DetectEquivalentPrograms Decision Problem

Ainslee Plesko, Coltin Colucci, Alexander Goddard, and Preston Smith

September 8, 2025

Introduction

Goal: Build a Equivalent Program Detection System
Input: Program 1 and Program 2
Output: “Yes” or “No”
Motivation: Program runtime efficiency

Theory of computation

What is theory of computation?
- Understanding what can be computed
- Analyzing computational complexity
- Proving limits of computation
- “Proofgrammers” combine proofs and programming

Equivalence Detector

How does it work

detect_equivalence(P1: str, P2: str):
- get_syntax_tree(program_one, program_two)
- standardize_naming(source: ast):
- def same_string(str_one: str, str_two: str):
- def same_error(error_one: Exception, error_two: Exception):

Takes two programs as strings and returns yes if it finds there equivalent no otherwise

Standardize Naming Function

def standardize_naming(source: ast) -> ast.AST:
    """
    Standardizes all variable, function, and class names in the AST to numbered placeholders.
    This helps ignore differences in naming conventions when comparing program structure.
    """
    used_name = {}  # Maps original names to standardized numbered names
    name_id = 1  # Counter for generating new names
    # Walk through all nodes in the AST
    for node in ast.walk(source):
        # Standardize variable names
        if isinstance(node, ast.Name):
            if node.id in used_name:
                node.id = used_name[node.id]
            else:
                name_id += 1
                used_name[node.id] = str(name_id)
                node.id = str(name_id)
        # Standardize function and class names
        if isinstance(node, (ast.FunctionDef, ast.ClassDef)):
            if node.name in used_name:
                node.name = used_name[node.name]
            else:
                name_id += 1
                used_name[node.name] = str(name_id)
                node.name = str(name_id)
        # Standardize function argument names
        if isinstance(node, ast.arg):
            if node.arg in used_name:
                node.arg = used_name[node.arg]
            else:
                name_id += 1
                used_name[node.arg] = str(name_id)
                node.arg = str(name_id)
    return source

Output of Standardize Naming

Input

def calculate_sum(numbers):
  toal = 0
  for n in numbers:
    toal += n
  if toal > 10:
    print("Large sum")
  else:
    print("Small sum")
  return toal

calculate_sum([1, 2, 3, 7])

Output

def 2(3):
    4 = 0
    for 5 in 3:
        4 += 5
    if 4 > 10:
        6('Large sum')
    else:
        6('Small sum')
    return 4
2([1, 2, 3, 7])

Detect Equivalence Program

Tractable vs Intractable vs Uncomputable

Tractable
- “can be solved efficiently”
- computable in theory AND in practice
Intractable
- “method for solving exists, but is hopelessly time consuming”
- computable in theory BUT (maybe) not in practice
Uncomputable
- “cannot be solved by any computer program”
- NOT computable in theory or practice

Tractable vs Intractable vs Uncomputable (Part 2)
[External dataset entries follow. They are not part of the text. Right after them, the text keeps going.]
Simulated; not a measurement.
{"formula": "BaMo2(P2O7)2", "space_group": "C2/c", "property": "phonon spectrum", "method": {"name": "harmonic phonons by finite displacements in r²SCAN+U", "program": "The DFT code for the forces and phonopy 4.13 for the interpolation, with our own scripts for the force constants and sums", "known_error": "In our tests of r²SCAN on magnetic insulators, mostly with a U, the highest optical frequency at Γ, without any longitudinal shift, was typically 1% from the measured one and at worst 35% (17 crystals), and the entropy, which lacks the spins' part, up to 22% too low (4)."}, "notes": ["The force constants are from frozen waves at 8 distinct wavevectors, on a superlattice that is at least 15 Å across.", "Its magnetic state has less symmetry than its space group, as has any distortion that comes with it, which can split modes, and where it makes two kinds of one named point, the softer is listed.", "The LO–TO splitting is from Born charges and ε∞ found by perturbation theory with PBEsol+U, on the crystal as relaxed in PBEsol+U, with a U of 4.38 eV on Mo, so the longitudinal modes and the highest frequency are less sure than the rest.", "The optical frequencies at Γ are without the shift of the longitudinal modes.", "The sums over the modes are given whether or not the crystal survives to each temperature, and leave out anharmonicity, thermal expansion and the spins' part.", "The forces are those of its calculated ferrimagnetic order at 0 K.", "An instability between the calculated wavevectors could be missed, as could a weak one to a uniform strain.", "The Debye temperature is that of a Debye spectrum with the same mean frequency, and can lie far from the usual one, which rests on the sound waves.", "The dispersion's lines are in the reciprocal axes of the conventional cell, and run from Γ up to the wave that doubles the primitive cell. A point with * is interpolated, which is least sure for the lowest branches, and can make a real mode imaginary. At ζ = 0 the longitudinal modes have their shift for that direction. The moments make some equivalent directions unlike. Each line is only one of those, and its indices don't say which. Only the lowest and the highest modes are listed, and … stands for the rest.", "Wavevectors q are in the reciprocal axes of the conventional cell.", "The remaining notes are on the crystal's structure and ground state.", "The gap in r²SCAN+U may be too narrow, but a U on Mo or W can also open a gap in a crystal that is really a metal.", "r²SCAN+U can choose the wrong magnetic order, or give one to a crystal that really has none."], "caution": "The crystal's structure or ground state is in some doubt; see the notes after the results.", "values": {"has_imaginary_modes": false, "highest_frequency_cm-1": 1245, "optical_frequencies_at_gamma_cm-1": [30, 44, 75, 79, 82, 95, 98, 105, 105, 106, 111, 112, 126, 131, 134, 138, 140, 144, 149, 153, 154, 155, 156, 159, 165, 176, 176, 187, 195, 195, 199, 199, 205, 206, 215, 217, 219, 238, 258, 269, 272, 273, 284, 285, 299, 304, 313, 314, 315, 319, 330, 346, 347, 352, 355, 365, 370, 370, 379, 398, 406, 408, 410, 426, 430, 431, 433, 492, 494, 502, 502, 505, 509, 510, 519, 532, 533, 542, 546, 568, 571, 575, 580, 590, 592, 593, 603, 609, 617, 621, 621, 738, 742, 748, 759, 931, 934, 939, 940, 1015, 1015, 1017, 1020, 1046, 1057, 1059, 1061, 1066, 1073, 1090, 1091, 1099, 1109, 1111, 1123, 1132, 1136, 1138, 1143, 1147, 1209, 1218, 1235], "highest_longitudinal_frequency_at_gamma_cm-1": 1237, "frequencies_at_zone_boundary_cm-1": {"q = (1, 0, 0)": [14, 45, 65, 74, 74, 79, 83, 89, 94, 95, 99, 106, 106, 117, 125, 131, 135, 139, 141, 147, 154, 158, 159, 159, 163, 164, 167, 170, 173, 178, 181, 184, 186, 198, 199, 201, 204, 207, 217, 233, 238, 249, 252, 264, 275, 278, 284, 296, 296, 303, 310, 322, 326, 332, 346, 351, 353, 353, 356, 370, 373, 374, 397, 407, 409, 417, 426, 427, 434, 446, 493, 495, 499, 500, 502, 506, 519, 524, 532, 539, 541, 541, 572, 575, 577, 577, 584, 593, 600, 602, 607, 615, 627, 643, 741, 744, 749, 750, 933, 933, 940, 967, 1011, 1016, 1022, 1023, 1048, 1053, 1056, 1059, 1071, 1081, 1088, 1100, 1112, 1113, 1115, 1121, 1137, 1137, 1142, 1146, 1191, 1198, 1216, 1229], "q = (1/2, 1/2, 1/2)": [34, 37, 61, 66, 79, 80, 83, 84, 90, 94, 96, 104, 106, 117, 118, 122, 127, 131, 133, 141, 146, 147, 154, 156, 166, 169, 170, 172, 175, 183, 186, 187, 195, 198, 199, 204, 215, 219, 221, 221, 223, 234, 259, 267, 277, 279, 290, 298, 302, 310, 313, 320, 327, 336, 347, 347, 353, 358, 363, 371, 376, 376, 404, 404, 409, 410, 428, 429, 431, 437, 497, 497, 499, 504, 504, 508, 509, 517, 532, 536, 544, 547, 571, 573, 575, 578, 590, 596, 596, 601, 612, 616, 622, 633, 742, 744, 748, 755, 932, 935, 941, 949, 1015, 1015, 1019, 1019, 1050, 1054, 1056, 1067, 1074, 1078, 1089, 1093, 1102, 1105, 1120, 1124, 1138, 1142, 1145, 1145, 1202, 1206, 1215, 1235], "q = (1/2, 1/2, 0)": [34, 36, 62, 68, 73, 76, 82, 85, 89, 90, 91, 97, 109, 110, 117, 117, 132, 132, 135, 139, 144, 151, 160, 162, 164, 167, 168, 172, 175, 176, 180, 193, 196, 200, 201, 203, 209, 215, 218, 226, 233, 245, 258, 266, 271, 286, 289, 299, 300, 306, 309, 316, 325, 336, 342, 347, 356, 361, 364, 369, 372, 387, 400, 405, 405, 418, 428, 432, 432, 440, 489, 494, 502, 505, 506, 509, 514, 515, 532, 533, 539, 547, 573, 574, 576, 576, 590, 590, 598, 603, 614, 617, 626, 630, 743, 746, 746, 757, 930, 938, 938, 958, 1015, 1015, 1019, 1021, 1050, 1052, 1055, 1073, 1074, 1083, 1083, 1096, 1099, 1116, 1118, 1135, 1135, 1139, 1142, 1144, 1192, 1196, 1210, 1241], "q = (1, 0, 1/2)": [37, 37, 74, 74, 89, 89, 92, 92, 97, 97, 100, 100, 104, 104, 127, 127, 132, 132, 140, 140, 154, 154, 158, 158, 163, 163, 170, 171, 180, 180, 189, 189, 191, 191, 204, 204, 206, 206, 222, 222, 227, 227, 256, 256, 280, 280, 295, 295, 304, 305, 316, 316, 330, 330, 345, 346, 354, 354, 365, 365, 371, 371, 407, 407, 408, 408, 430, 430, 437, 437, 496, 496, 499, 499, 509, 509, 516, 516, 536, 536, 540, 540, 573, 573, 578, 578, 593, 593, 597, 597, 610, 610, 636, 636, 742, 742, 750, 750, 937, 937, 947, 947, 1014, 1014, 1021, 1021, 1048, 1048, 1059, 1059, 1074, 1074, 1095, 1095, 1112, 1112, 1114, 1114, 1136, 1136, 1152, 1152, 1206, 1206, 1214, 1214], "q = (0, 0, 1/2)": [40, 40, 52, 52, 59, 59, 81, 81, 85, 85, 97, 97, 112, 112, 117, 117, 130, 130, 136, 136, 149, 149, 160, 160, 161, 162, 169, 169, 180, 181, 183, 183, 186, 186, 205, 205, 211, 211, 226, 226, 248, 248, 265, 266, 276, 276, 294, 294, 310, 310, 322, 322, 327, 327, 348, 349, 354, 355, 367, 367, 376, 376, 403, 403, 407, 407, 430, 430, 431, 431, 498, 498, 502, 502, 506, 506, 512, 512, 536, 536, 550, 550, 570, 570, 577, 577, 592, 592, 600, 600, 611, 611, 622, 622, 740, 740, 755, 755, 934, 934, 945, 945, 1015, 1015, 1019, 1019, 1056, 1056, 1058, 1058, 1070, 1070, 1091, 1091, 1104, 1104, 1117, 1117, 1137, 1137, 1147, 1147, 1212, 1212, 1236, 1236]}, "dispersion_cm-1": {"(ζ, 0, 0)": {"ζ = 0": [0, 0, 0, 30, 44, 75, 79, 82, 95, 99, 105, 105, 106, 112, 114, 129, 131, "…", 1147, 1175, 1209, 1218, 1235], "ζ = 1/2*": [21, 42, 48, 67, 77, 78, 79, 82, 92, 94, 96, 102, 104, 115, 124, "…", 1146, 1185, 1203, 1209, 1240], "ζ = 1": [14, 45, 65, 74, 74, 79, 83, 89, 94, 95, 99, 106, 107, 117, 125, 131, "…", 1146, 1191, 1198, 1216, 1229]}, "(0, ζ, 0)": {"ζ = 0": [0, 0, 0, 30, 47, 75, 80, 92, 95, 98, 105, 105, 108, 111, 112, 126, 132, "…", 1147, 1173, 1209, 1219, 1235], "ζ = 1/2*": [32, 35, 39, 52, 70, 75, 84, 89, 95, 99, 100, 104, 104, 111, 111, "…", 1145, 1187, 1202, 1219, 1232], "ζ = 1": [14, 45, 65, 74, 74, 79, 83, 89, 94, 95, 99, 106, 107, 117, 125, 131, "…", 1146, 1191, 1198, 1216, 1229]}, "(0, 0, ζ)": {"ζ = 0": [0, 0, 0, 44, 44, 77, 79, 82, 95, 98, 105, 105, 106, 111, 112, 126, 131, "…", 1147, 1209, 1218, 1230, 1235], "ζ = 1/4*": [24, 31, 37, 43, 53, 72, 74, 80, 92, 93, 96, 107, 108, 115, 119, "…", 1147, 1209, 1216, 1232, 1237], "ζ = 1/2": [40, 40, 52, 52, 59, 59, 81, 81, 85, 85, 97, 97, 112, 112, 117, 117, 130, 130, 136, 136, "…", 1147, 1212, 1212, 1236, 1236]}}, "density_of_states": {"bin_width_cm-1": 100, "percent_of_modes": [9, 19, 11, 11, 8, 13, 4, 3, 0, 3, 10, 7, 3]}, "mean_frequency_cm-1": 496, "mean_frequency_by_element_cm-1": {"Ba": 79, "Mo": 228, "P": 646, "O": 521}, "debye_temperature_of_the_mean_frequency_K": 951, "widest_gap_cm-1": 170, "branch_groups": [{"branches": 62, "range_cm-1": [0, 387], "kinetic_energy_percent": {"O": 60, "Mo": 18, "P": 12}}, {"branches": 4, "range_cm-1": [397, 418], "kinetic_energy_percent": {"O": 90}}, {"branches": 4, "range_cm-1": [426, 446], "kinetic_energy_percent": {"O": 92}}, {"branches": 8, "range_cm-1": [489, 524], "kinetic_energy_percent": {"O": 76, "P": 21}}, {"branches": 4, "range_cm-1": [531, 553], "kinetic_energy_percent": {"O": 71, "P": 27}}, {"branches": 12, "range_cm-1": [566, 643], "kinetic_energy_percent": {"O": 71, "P": 26}}, {"branches": 4, "range_cm-1": [738, 759], "kinetic_energy_percent": {"P": 50, "O": 49}}, {"branches": 4, "range_cm-1": [929, 979], "kinetic_energy_percent": {"O": 77, "P": 23}}, {"branches": 4, "range_cm-1": [1011, 1026], "kinetic_energy_percent": {"O": 88, "P": 12}}, {"branches": 16, "range_cm-1": [1046, 1152], "kinetic_energy_percent": {"O": 67, "P": 33}}, {"branches": 4, "range_cm-1": [1172, 1245], "kinetic_energy_percent": {"O": 61, "P": 39}}], "zero_point_energy_meV_per_atom": 92.2, "vibrational_free_energy_meV_per_atom": {"50 K": 92, "100 K": 90, "200 K": 82, "298 K": 67, "600 K": -9, "1000 K": -162}, "vibrational_entropy_J_per_K_mol_atoms": {"50 K": 1.5, "100 K": 4.8, "200 K": 11.5, "298 K": 17.3, "600 K": 30.6, "1000 K": 42.1}, "isochoric_heat_capacity_J_per_K_mol_atoms": {"50 K": 2.9, "100 K": 6.9, "200 K": 12.6, "298 K": 16.2, "600 K": 21.4, "1000 K": 23.5}, "isochoric_specific_heat_at_298_K_J_per_g_K": 0.501, "mean_on_site_force_constant_N_per_m": {"Ba": 71, "Mo": 385, "P": 1022, "O": 368}, "rms_displacement_along_one_axis_at_298_K_Å": {"Ba": 0.14, "Mo": 0.067, "P": 0.073, "O": 0.101}, "rms_displacement_along_one_axis_at_0_K_Å": {"Ba": 0.046, "Mo": 0.033, "P": 0.04, "O": 0.06}, "rms_displacement_by_axis_at_298_K_Å": {"Ba": {"a": 0.085, "b": 0.115, "c": 0.199}, "Mo": {"a": 0.064, "b": 0.067, "c": 0.069}, "P": {"a": 0.069, "b": 0.076, "c": 0.076}, "O": {"a": 0.099, "b": 0.099, "c": 0.104}}}, "structure": {"cell": {"a": 10.884, "b": 10.68, "c": 9.871, "beta": 103.68}, "sites": [["Ba", "4c", 0.25, 0.25, 0], ["Mo", "4a", 0, 0, 0], ["Mo", "4e", 0, 0.4507, 0.25], ["P", "8f", 0.055, 0.3086, 0.5588], ["P", "8f", 0.2239, 0.0454, 0.301], ["O", "8f", 0.0154, 0.1783, 0.5937], ["O", "8f", 0.0379, 0.402, 0.9018], ["O", "8f", 0.0632, 0.3193, 0.4093], ["O", "8f", 0.1342, 0.0859, 0.1659], ["O", "8f", 0.1622, 0.0131, 0.4182], ["O", "8f", 0.1851, 0.4405, 0.2125], ["O", "8f", 0.1917, 0.3291, 0.6609]], "relaxed_in": "r²SCAN+U (U = 2.7 eV on Mo)", "starting_structure": "a measured one from the Crystallography Open Database"}, "ground_state": {"method": "r²SCAN+U", "program": "dft", "energy_above_hull_meV_per_atom": 0, "magnetic_order": "ferrimagnetic", "kind_of_order_is_decided_in_this_method": false}, "notes_on_the_results": {"notes": ["The zone's boundary is listed only where a wave doubles the cell. The softest mode there has 88% of its kinetic energy on Ba, and moves the atoms mostly along c. Ba moves furthest.", "The remaining notes are on the crystal's structure and ground state.", "The magnetic order is undecided, since the lowest states are too close to rank with confidence.", "The gap depends on the order: in r²SCAN+U and on the same k-points, another state, with opposed spins and no net moment, has a gap that is 0.08 eV wider."]}, "run_times": {"this_property": ["r²SCAN+U single point, 592 runs (spin-polarised): from 33 s (42 atoms, 32 k-points) to 2.1 min (84 atoms, 16 k-points) on 16 vCPUs (AMD EPYC), summing to 12 h.", "PBEsol+U single point, 2 runs (42 atoms, spin-polarised): 13 s (18 k-points) and 44 s (75 k-points) on 16 vCPUs (AMD EPYC).", "PBEsol+U relaxation (42 atoms, 18 k-points, spin-polarised, 6 steps): 34 s on 16 vCPUs (AMD EPYC).", "PBEsol+U single point with band energies, 2 runs (42 atoms, 75 k-points, spin-polarised): 49 s (bands at 16 k-points) and 2.0 min (bands at 84 k-points) on 16 vCPUs (AMD EPYC).", "PBEsol+U DFPT permittivity and Born charges with their ground state (42 atoms, 18 k-points, further k-points of its own for the field's response, spin-polarised): 2.2 min on 16 vCPUs (AMD EPYC).", "phonopy, phonon spectrum and thermal properties from given force constants (42 atoms): 21 s on 4 vCPUs (AMD EPYC).", "phonopy, phonon density of states from given force constants (42 atoms): 7 s on 4 vCPUs (AMD EPYC).", "phonopy, phonon dispersion from given force constants (42 atoms): 3 s on 4 vCPUs (AMD EPYC).", "Together these used 200 vCPU-hours."]}}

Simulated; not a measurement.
{"formula": "Cu3ZnSi", "space_group": "R-3m", "property": "Bader charges", "method": {"name": "r²SCAN, with Bader's analysis of the density", "program": "our DFT code", "known_error": "In our tests on over 100 crystals, our DFT code's and VASP's mean charges of an element differed by 0.01 e in the median, and by about 0.3 e at most, in perchlorates, where our DFT code's match a calculation with all the electrons."}, "notes": ["A Bader charge is not an oxidation state: in a salt it's usually smaller, and in an alloy it also counts how the atoms share the space.", "Our own script averages the atoms' charges, and gives any maximum of the density on a bond between two like atoms of a non-metal or metalloid to those atoms.", "Electrons between the atoms, as in an electride, count as an atom's unless the density has a maximum there."], "values": {"mean_charges_e": {"Cu": -0.16, "Zn": 0.27, "Si": 0.21}, "mean_basin_volumes_Å3": {"Cu": 12.3, "Zn": 13.8, "Si": 15.7}}, "structure": {"cell": {"a": 5.065, "c": 17.951}, "sites": [["Cu", "18h", 0.1645, 0.8355, 0.4384], ["Zn", "6c", 0, 0, 0.1126], ["Si", "6c", 0, 0, 0.3314]], "relaxed_in": "r²SCAN", "starting_structure": "a calculated one from the Alexandria database"}, "ground_state": {"method": "r²SCAN", "program": "our DFT code", "energy_above_hull_meV_per_atom": 77, "magnetic_order": "none"}, "run_times": {"this_property": ["Our DFT code, r²SCAN single point with Bader charges (10 atoms, 700 k-points): 29 s on 4 vCPUs (AMD EPYC)."]}}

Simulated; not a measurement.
{"formula": "Cs4HBr2F", "space_group": "P2/m", "property": "relaxed structure and formation energy", "method": {"name": "r²SCAN+rVV10", "program": "dft"}, "notes": ["A learned potential took the relaxation's first steps, and DFT finished it. No distortion of lower symmetry was looked for, except any that an order of spins or orbitals brings, so the crystal may be unstable against one.", "The hull is built from a list of measured and predicted phases of these elements, in the same method. Most of those were relaxed by a learned potential and then loosely by DFT, which in a few left the potential's cell as it was.", "A label such as Cs1 counts that element's sites, in the structure's order.", "The formation energy is relative to bcc Cs, H₂ molecules, solid Br₂ and F₂ molecules.", "Our list of phases has no other structure of this formula, so none was compared.", "The gap in r²SCAN+rVV10 is typically 20 to 30% too narrow, by our tests."], "structure": {"cell": {"a": 8.052, "b": 4.647, "c": 8.26, "beta": 108.9}, "sites": [["Cs", "2m", 0.2728, 0, 0.797], ["Cs", "2n", 0.2437, 0.5, 0.2041], ["H", "1a", 0, 0, 0], ["Br", "1f", 0, 0.5, 0.5], ["Br", "1g", 0.5, 0, 0.5], ["F", "1e", 0.5, 0.5, 0]], "relaxed_in": "r²SCAN+rVV10", "before_relaxation": {"source": "a calculated one from the Alexandria database", "space_group": "P2/m", "cell": {"a": 8.291, "b": 4.788, "c": 8.472, "beta": 108.97}, "sites": [["Cs", "2m", 0.2691, 0, 0.7899], ["Cs", "2n", 0.2444, 0.5, 0.2114], ["H", "1a", 0, 0, 0], ["Br", "1f", 0, 0.5, 0.5], ["Br", "1g", 0.5, 0, 0.5], ["F", "1e", 0.5, 0.5, 0]]}}, "values": {"formation_energy_eV_per_atom": -1.782, "energy_above_hull_meV_per_atom": 52, "cohesive_energy_eV_per_atom": 2.94, "band_gap_eV": 3.55, "gap_is_direct": false, "least_direct_gap_eV": 3.61, "density_g_per_cm3": 4.04, "volume_Å3_per_atom": 36.55, "magnetic_order": "none", "dimensions_of_bonding": 3, "is_polar": false, "nearest_neighbours_Å": {"Cs–F": 3.06, "Cs–H": 3.15, "Cs–Br": 3.5}, "neighbours": {"Cs1": "2 F at 3.09 Å (F–Cs–F 97°), 1 H at 3.17 Å and 3 Br (1 at 3.50 and 2 at 3.57 Å) [CsF₂HBr₃ octahedron, uneven bonds, angles 81 to 97°]", "Cs2": "1 F at 3.06 Å, 2 H at 3.15 Å and 3 Br (2 at 3.52 and 1 at 3.60 Å) [CsFH₂Br₃ octahedron, uneven bonds, angles 82 to 97°]", "H": "6 Cs (4 at 3.15 and 2 at 3.17 Å)", "Br1": "6 Cs (4 at 3.57 and 2 at 3.60 Å)", "Br2": "6 Cs (2 at 3.50 and 4 at 3.52 Å)", "F": "6 Cs (2 at 3.06 and 4 at 3.09 Å)"}, "lowest_mixture_of_other_formulas": [{"formula": "CsBr", "space_group": "Pm-3m", "share_of_atoms": 0.5, "formation_energy_eV_per_atom": -2.06, "structure_is_from": "the Materials Project"}, {"formula": "CsF", "space_group": "Fm-3m", "share_of_atoms": 0.25, "formation_energy_eV_per_atom": -2.919, "structure_is_from": "the Materials Project"}, {"formula": "CsH", "space_group": "Pm-3m", "share_of_atoms": 0.25, "formation_energy_eV_per_atom": -0.3, "structure_is_from": "the Materials Project"}], "energy_above_that_mixture_meV_per_atom": 52}, "notes_on_the_results": {"notes": ["The CsH in the mixture lies 7 meV per atom below a measured form, which is in space group Fm-3m (COD 9008622).", "No moments survive from a start with parallel spins.", "The band gap is indirect, from the zone-boundary point k = (0.5, 0.5, 0) to the zone-boundary point k = (0, 0, 0.5). The least direct gap lies at the zone-boundary point k = (0, 0, 0.5). Here k is in the reciprocal axes of the conventional cell."], "on_the_method": {"known_error": "On compounds with a large volume per atom in our tests, it missed measured formation enthalpies by 0.06 eV per atom and volumes by 1.7% on average. Its competing phases and elements may have used any of our builds. Put on one zero, their energies agreed within 0.13 meV per atom in nine of ten, but about one magnetic run in fifty ended in another state."}}, "run_times": {"relaxation_and_ground_state": ["The learned potential PET-MAD, first guess at the structure, which DFT may not use (8 atoms): 10 s on 4 vCPUs (AMD EPYC).", "r²SCAN+rVV10 single point (8 atoms, 32 k-points, spin-polarised): 20 s on 4 vCPUs (Intel Xeon).", "r²SCAN+rVV10 relaxation (8 atoms, 32 k-points, 6 steps): 18 s on 4 vCPUs (Intel Xeon).", "r²SCAN+rVV10 relaxation (8 atoms, 140 k-points, 2 steps): 6 s on 16 vCPUs (Intel Xeon).", "r²SCAN+rVV10 single point with band energies (8 atoms, 32 k-points, bands at 97 k-points): 9 s on 16 vCPUs (Intel Xeon).", "r²SCAN+rVV10 single point with band energies (8 atoms, 32 k-points, bands at 21 k-points): 16 s on 4 vCPUs (Intel Xeon).", "Together these used 8.3 vCPU-minutes."]}}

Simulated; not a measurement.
{"formula": "Fe", "space_group": "R-3m", "property": "magnetic ground state among collinear orders", "method": {"name": "r²SCAN", "program": "dft", "known_error": "On metals of V to Ni other than oxides and halides in our tests, it told rightly whether a magnet has a net moment or is an antiferromagnet in 82 of 96, made strong magnets' net moments 14% too large on average, and gave moments to 13 of 22 that have no magnetic order. Its competing phases and elements may have used any of our builds. Put on one zero, their energies agreed within 0.13 meV per atom in nine of ten, but about one magnetic run in fifty ended in another state."}, "notes": ["The moments are spins alone, and a site's is that within a sphere whose radius is about 0.4 of its atom's shortest bond.", "A label such as Fe1 counts that element's sites, in the structure's order.", "Moments that are too large can reverse the polarisation's sign, as they do in iron.", "In our tests r²SCAN made most magnetic metals' net moments too large, a few by over half. A weak moment can be several times too large, and even a large one may not be real."], "caution": "Some of these results are doubtful; see the notes after them.", "structure": {"cell": {"a": 2.544, "c": 19.52}, "sites": [["Fe", "3a", 0, 0, 0], ["Fe", "6c", 0, 0, 0.2222]], "relaxed_in": "r²SCAN", "starting_structure": "a calculated one from the Alexandria database"}, "values": {"magnetic_order": "ferromagnetic", "kind_of_order_is_decided_in_this_method": true, "net_moment_μB_per_formula_unit": 2.79, "magnetisation_T": 2.68, "site_moments_μB": {"Fe1": 2.89, "Fe2": 2.91}, "spin_polarisation_at_fermi_level_percent": -71, "list_of_orders": [{"order": "parallel spins", "energy_meV_per_magnetic_atom": 0}, {"order": "spins opposed in none of the Fe1–Fe1 pairs at 2.54 Å, all of the Fe2–Fe2 pairs at 2.62 Å and none of the Fe1–Fe2 pairs at 2.62 Å", "energy_meV_per_magnetic_atom": 77}, {"order": "spins opposed in none of the Fe1–Fe1 pairs at 2.54 Å, none of the Fe2–Fe2 pairs at 2.62 Å and all of the Fe1–Fe2 pairs at 2.62 Å", "energy_meV_per_magnetic_atom": 168}]}, "measured": ["Measured on Fe (cubic): saturation magnetisation 2.15 T (298 K).", "Measured on Fe (bcc, Im-3m): saturation magnetisation 2.14 T.", "Measured on Fe (bcc, Im-3m): saturation magnetisation 2.16 T (293 K).", "Measured on Fe (bcc, Im-3m): saturation moment per atom 2.219 μB (extrapolated to 0 K).", "Measured on Fe (Im-3m): saturation moment per atom 2.22 μB (magnetization).", "Measured on Fe (Im-3m): saturation moment per atom 2.221 μB (extrapolated to 0 K)."], "ground_state": {"method": "r²SCAN", "program": "dft", "energy_above_hull_meV_per_atom": 145}, "notes_on_the_results": {"notes": ["By their coarse meshes of k-points, the list's energies can be several meV off.", "The polarisation is averaged over about 0.1 eV, and is negative since it favours the minority spin.", "Another structure of this formula, a measured one (COD 9006587) in space group Im-3m, lies 145 meV per atom below the crystal.", "This is the lowest state found from 13 collinear starts. The list's distances and energies, per Fe, are from rougher runs with fewer k-points, on the structure relaxed from parallel spins. With the two compared states relaxed and with the full k-points, the best other state lies 73 meV per Fe higher. The list leaves out further states, from +171 up."]}}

Tractable (in restricted cases)
- runs in polynomial time
  - “The complexity class Poly is the set of computational problems can be solved by a Python program with running time in \(O(nᵏ)\), for some \(k≥0\).”
Uncomputable (in the general case)
- runs in polynomial time
  - as the input grows in complexity, so does the program complexity
  - depending on input (specifically with infinite input spaces), program will become inefficient to run

Limitations

The major limitation of our program is that the programs need to have the same structure
- If the two programs have different structures but will produce the same results for all inputs we would have a false negative
If you change the inequality of program P1 from \(toal > 10\) to \(10 < toal\) you would now get a negative even though the programs are still equivalent

Why It’s Not Possible in the General Case

There are an infinite number of ways to structure a program that will get the same results so it’s unfeasible to make workarounds for structures being different but equivalent.
It’s not feasible to run every possible input through both programs as it would take an infinite amount of time to get through an infinite amount of inputs.
If an input never halted on one of the programs you would never be able to compare the output with the other program.

Conclusion

detect_equivalence works by running both programs on the same input and checking if they both produce the same output or fail in the same way.
This approach only works for restricted cases, in the general case determining program equivalence is uncomputable.
Our implementation works for simple programs where all possible inputs can be tested but it cannot handle complex programs with infinite input spaces.
This challenge demonstrates that while tools can help with specific cases, fully determining program equivalence for all programs is uncomputable.